Conversely, if it were you in the car, you should accept your fate and hope to die. Because you would be better off, is that not right?
I find it amusing (more interesting than anything, really) how not one of the people who argue in favor of the anti-natalist view, and claim to believe that the suffering they bear in life is not worth it––and forgive me here, for I am being crass in this moment––commit suicide to get it over with.
Put another way, if David Benatar believes that it would be better had he never been born, why does he not take his own life? Why is he choosing to stay alive instead?
I believe that deep down somewhere, he knows he is wrong. He knows the world would not have been better without him. My message to all those who have adopted such a wretched view of humanity and of life itself is that the world is a better place with people in it. With you in it.
I do not believe that life is a zero-sum game. It is not all good or all bad. It is both, always, and it just is.
I imagine on my death bed, I will not be tallying up the “good” and the “bad” events of my life, thinking, “Well, I had 10,000 good experiences and 10,001 bad ones…what a waste! Better to never have been.” No!
I imagine I will be thinking instead, “My God, what a ride, what a time. How lucky I am to have been born, how blessed to have enjoyed so much, to have seen so much, to have watched my children and grandchildren grow and carry on the light of the human race.”
Existentialism holds that suffering is an inevitable facet of existence, of the human experience. It is built into our search for meaning and purpose in a chaotic world.
It is not a malfunction of our existence to suffer the bad, but a catalyst for the good: only because we know the bad can we know the good. Only because we have known difficulty can we grow, only because we know meaninglessness can we know meaning.
I would go so far as to argue that the bad parts of existence are not even bad, necessarily, they just are. All of it is part of the inescapable reality of what it is to be human. To be alive.
Rather than viewing every bad thing as suffering, we can instead embrace the responsibility each of us has––our inherent, radical freedom––to act and to find direction.
There is within each of us, as Viktor Frankl wrote in his masterpiece Man’s Search for Meaning, the innate ability to choose how we respond to such negativity. We can adjust our attitudes, and move on.
In his political work The Rebel, Albert Camus (the greatest of the Existentialists) wrote, “I rebel, therefore I exist.”
The “rebellion” he speaks of goes beyond the political and into the metaphysical: rebellion against meaninglessness is a metaphysical act that brings us together against any injustice. We can simultaneously say “Yes” and “No”: Yes to the inherent dignity of human life and No to any injustice.
In so doing, we evoke the creative force of humanity. We fabricate a universe that does have meaning––we become artists of our own life by creating meaning in revolt of any perceived existential vacuum.

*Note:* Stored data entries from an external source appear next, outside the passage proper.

DFT results

## amorphous InGaZnO4 of low density (5.53 g/cm³), O atom (bonded to 1 In, 1 Ga and 1 Zn; to 1 In, 1 Ga and 2 Zn without the defect; 2.81 Å from the defect) at interstitial H (charge -1; as H on metal; nearest metals Ga at 1.6 Å, In at 2.5 Å, In at 2.5 Å, Zn at 2.6 Å and Ga at 2.6 Å)
HSE06 on r2SCAN geometries results
remark: such values missed their lab check; a learned potential made the glass; usually not the lowest form at this charge
quadrupole coupling C_Q of ¹⁷O: 5.03 MHz

## amorphous In-Ga-Zn oxide (In:Ga:Zn = 2:2:1), O atom (bonded to 2 In and 1 Ga; 3.25 Å from the defect) at interstitial H (charge +1; as a hydroxyl; nearest metals Ga at 2.3 Å, Ga at 2.4 Å, Ga at 2.6 Å, Zn at 2.7 Å and In at 2.7 Å)
LAK on r2SCAN geometries results
remark: such values missed their lab check; a learned potential made the glass
quadrupole coupling C_Q of ¹⁷O: 3.95 MHz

First-principles data

Crystal  Space group  Theory  Remark  E<sub>mix</sub> (ref. Sn<sub>2</sub>Ge<sub>2</sub>SeTe<sub>3</sub> and Sn<sub>2</sub>Pb<sub>2</sub>SeTe<sub>3</sub>, both R3m) [meV/atom]
Sn4Pb3GeSe2Te6  Pm  r²SCAN  doubtful: it includes the strain energy of another functional's geometry  7.941
Sn<sub>2</sub>PbGeSeTe<sub>3</sub>  No. 6  LDA  doubtful: it includes the strain energy of another functional's geometry  12.10
Sn<sub>4</sub>PbGe<sub>3</sub>Se<sub>2</sub>Te<sub>6</sub>  No. 6  HSE06  doubtful: it includes the strain energy of another functional's geometry  -0.797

Computed values

orthorhombic indium monoselenide (space group Pnnm), with the lattice vectors of InS by DFT (PBEsol) => average nearest-neighbor distance 2.590 angstrom, average Se-site bond length (3 nearest neighbors) 2.653 angstrom
rhombohedral InGaAsSb (space group R3m), uniaxial strain ∥ [11-20]: +1.5%, transverse dimensions constant by DFT (PBEsol) => average nearest-neighbor distance 2.555 angstrom, shortest center-to-vertex distance in the Sb coordination polyhedron 2.652 angstrom, longest Sb–neighbour distance in the first coordination sphere 2.831 angstrom
rhombohedral cadmium zinc gallium oxide CdZn2Ga2O6 (space group R3m), with the lattice vectors of CdZn2In2O6 by DFT (PBEsol) => average nearest-neighbor distance 2.063 angstrom, average distance from the Ga site to its first coordination shell 2.110 angstrom
cubic barium titanium ruthenium oxide Ba2TiRuO6 (space group Fm-3m), +1.5% shear, axes [110] and [001] by DFT (PBE) => average nearest-neighbor distance 2.169 angstrom, shortest center-to-vertex distance in the Ba coordination polyhedron 2.830 angstrom, longest Ba–neighbour distance in the first coordination sphere 2.860 angstrom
Calculated properties

Task: estimate the PBEsol result for a Te_In center (site 2 of 2) in InSb-IV (Cmcm, #63) (1 in 12).
Answer: unit-cell edge length a 6.007 Å, lattice parameter b 6.176 Å, unit-cell edge length c 17.88 Å and relative variation of the volume per atom 1.351 %

Q: What does r²SCAN give for NbNiAl2 (P4/mmm, #123)?
A: The unit-cell edge length a is 2.860 Å, the unit-cell edge length c is 6.918 Å, the mass per unit volume is 6.031 g cm⁻³, the average nearest-neighbor distance ⟨dNN⟩ is 2.568 Å and the min. internuclear distance is 2.471 Å.

Task: estimate the r²SCAN result for BaSrPtO3 (C2/m).
Answer: unit-cell edge length a 13.58 Å, lattice parameter b 4.006 Å and unit-cell edge length c 7.555 Å

Task: estimate the PBEsol result for Ti8In (I4/mmm).
Answer: unit-cell edge length a 8.867 Å, unit-cell edge length c 3.908 Å, mass per unit volume 5.380 g cm⁻³, average nearest-neighbor distance ⟨dNN⟩ 2.804 Å and avg. distance from Ti to its 12 NNs 2.887 Å

Task: estimate the r²SCAN result for a Li_Sn center in cubic perovskite BaSnO3 (1 in 8).
Answer: unit-cell edge length a 4.146 Å, average distance from the dopant site to its 6 nearest neighbors 2.149 Å and relative variation of the volume per atom 1.109 %

Q: What does r²SCAN give for a Te_B center in Pt2B (P6_3/mmc, #194) (1 in 8)?
A: The unit-cell edge length a is 3.083 Å, the unit-cell edge length c is 10.09 Å, the average distance from the dopant site to its 6 nearest neighbors is 2.480 Å and the relative variation of the volume per atom is 8.192 %.

Task: estimate the r²SCAN result for Sc3Cu (Pnma, #62).
Answer: unit-cell edge length a 6.248 Å, lattice parameter b 8.808 Å, unit-cell edge length c 6.077 Å, mass per unit volume 3.941 g cm⁻³, average nearest-neighbor distance ⟨dNN⟩ 2.592 Å and min. internuclear distance 2.549 Å

Q: What does r²SCAN give for a Zr_Ti center (next to 12 Mn and 4 Ti) in Ti3Mn8Ga (P3m1, #156) (1 in 9)?
A: The unit-cell edge length a is 4.696 Å, the unit-cell edge length c is 7.749 Å, the average distance from the dopant site to its 16 nearest neighbors is 2.834 Å and the relative variation of the volume per atom is 1.203 %.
Computed values

With hybrid DFT (HSE06), we obtain for Sr4GeSe5 (space group I4, No. 79) a formation energy per atom of -1.8 eV per atom. Calculations on intermetallic Mg4LaGa3 (space group P4/mmm, No. 123) with DFT-LDA yield a formation energy per atom of -0.4 eV per atom. Calculations on VReP2 (vanadium rhenium phosphide) (space group P-3m1, No. 164) with r²SCAN-L yield a formation energy per atom of -0.5 eV per atom. Calculations on ZnMoN2 (space group P63/mmc) with PET-MAD-S 1.6 (machine-learned potential) yield a formation energy per atom of -0.5 eV per atom. In experiments on AlCaSiO4F (C2/c), the formation enthalpy is -2733 kJ/mol (298.15 K, thermodynamic retrieval using the calorimetric entropy). With DFT (r2SCAN), we obtain for titanite-type AlCaSiO4F a formation energy per atom of -3.4 eV per atom. With SevenNet-0 (machine-learned potential), we obtain for Al2ZnSeS3 (space group Cm, No. 8) a formation energy per atom of -1.0 eV per atom. Calculations on TiNb2VN4 (space group Pmm2) with DFT (r2SCAN) yield a formation energy per atom of -1.4 eV per atom. Calculations on InGa2As3 (indium gallium arsenide) (space group Pmm2, No. 25) with DFT (r2SCAN) yield a formation energy per atom of -0.4 eV per atom. Calculations on CaH4Se2Br2 (space group C2/m, No. 12) with vdW-DF-cx yield a formation energy per atom of -0.8 eV per atom. With vdW-DF2, we obtain for BaSn2O3 (barium tin oxide) (space group C2/c, No. 15) a formation energy per atom of -2.1 eV per atom. Calculations on InGaAs2 (space group Pmm2) with PBEsol+D3(BJ) (remark: doubtful: it includes the strain energy of another functional's geometry) yield a formation energy per atom of 0.0 eV per atom. Calculations on HfZrN2O (space group I4mm) with SevenNet-0 (machine-learned potential) yield a formation energy per atom of -2.1 eV per atom.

The world might be irrational and oppressive at times, but humanity, existence, and life is not. For in those things lies an inherent dignity, a level of integrity and freedom that brings you to tears.
None of us would be better off never having been, nor would the world be better off if we were no more.
Life is worth living! All of it!
“In the midst of winter, I found there was, within me, an invincible summer. And that makes me happy. For it says that no matter how hard the world pushes against me, within me, there’s something stronger – something better, pushing right back.” –– Albert Camus
Thanks for reading.
Sincerely,
Brandon J. Seltenrich
P.S.––
Choose to live and choose to procreate. The more life the better. All of us deserve the unbridled joy of life, David Benatar included.